*EXERCISES TO COMPLETE*:
**a)** Using the text on subgroups of the special linear group SL(2,3), answer these in full sentences.
(i) Which numbered subgroups are described as 2-subnormal?
(ii) Of which general linear group is SL(2,3) said to be a subgroup?
(iii) What isomorphism class is given for the abelianization?
**b)** List every subgroup-defining function named in the table under "Subgroup-defining functions" in the text on subgroups of the special linear group SL(2,3). Give the answer as one full sentence.

*QUOTED PASSAGE*:
The subgroups in (1), (2), and (6) are the normal subgroups.

### Characteristic subgroups

In this group, the characteristic subgroups are the same as the normal subgroups. In other words, this is a group in which every normal subgroup is characteristic

### Subnormal subgroups

The subgroups in (1), (2), (5), (6) are subnormal. Of these, (1), (2), and (6) are normal, whereas the subgroups in (5) are 2-subnormal subgroups.

## Supergroups

The special linear group $SL(2,3)$ is a subgroup of the general linear group $GL(2,3)$. It is also a subgroup of $SL(2,q)$ for any prime power $q \ge 3$ (note that $q$ need not be a power of $3$). For full proof, refer: SL(2,3) is a subgroup of any special linear group, Dickson's theorem

## Subgroup-defining functions

Subgroup-defining function Subgroup type in list Isomorphism class Comment
Center (2) Cyclic group:Z2
Commutator subgroup (6) Quaternion group
Frattini subgroup (2) Cyclic group:Z2
Fitting subgroup (6) Quaternion group
Socle (2) Cyclic group:Z2

## Quotient-defining functions

Quotient-defining function Isomorphism class Comment
Inner automorphism group alternating group:A4 Quotient by the center, which is cyclic of order two.
Abelianization cyclic group:Z3 Quotient by the quaternion group of order eight.

*SOURCE MATERIAL*:
Task: estimate the rev-vdW-DF2 result for an adlayer of WCp on Si-terminated tetragonal WSi2(112) (1.66 nm² cell) (remark: the surface itself rearranges; at best metastable in rev-vdW-DF2; a forced packing, past saturation).
Answer: Φ(θ = 5.4 nm⁻²) 3.30 eV and average Bader charge per adsorbate at a coverage of 5.4 nm⁻² -0.07 e

Task: estimate the RPBE on rescaled r2SCAN geometries result for a free-standing 1.14 nm thick (100) film of Rh (space group Fm-3m, #225) (6 atomic layers, with 6.9 O atoms/nm² adsorbed in an ordered layer on the top face) (remark: this method missed its lab check on elements' work functions).
Answer: WF (avg. of top and bottom faces) 5.24 eV

Task: estimate the RPBE on rescaled r2SCAN geometries result for a free-standing 1.05 nm thick (110) film of AlRu (space group Pm-3m, #221) (5 atomic layers, with 7.9 O atoms/nm² adsorbed in an ordered layer on the top face) (remark: this method missed its lab check on elements' work functions).
Answer: WF (avg. of top and bottom faces) 5.08 eV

*SOLUTION SET*:
**a)**
(i) The subgroups in (5) are described as 2-subnormal.
(ii) SL(2,3) is said to be a subgroup of the general linear group GL(2,3).
(iii) The isomorphism class given for the abelianization is cyclic group:Z3.

**b)** The subgroup-defining functions named in the table are the center, the commutator subgroup, the Frattini subgroup, the Fitting subgroup and the socle.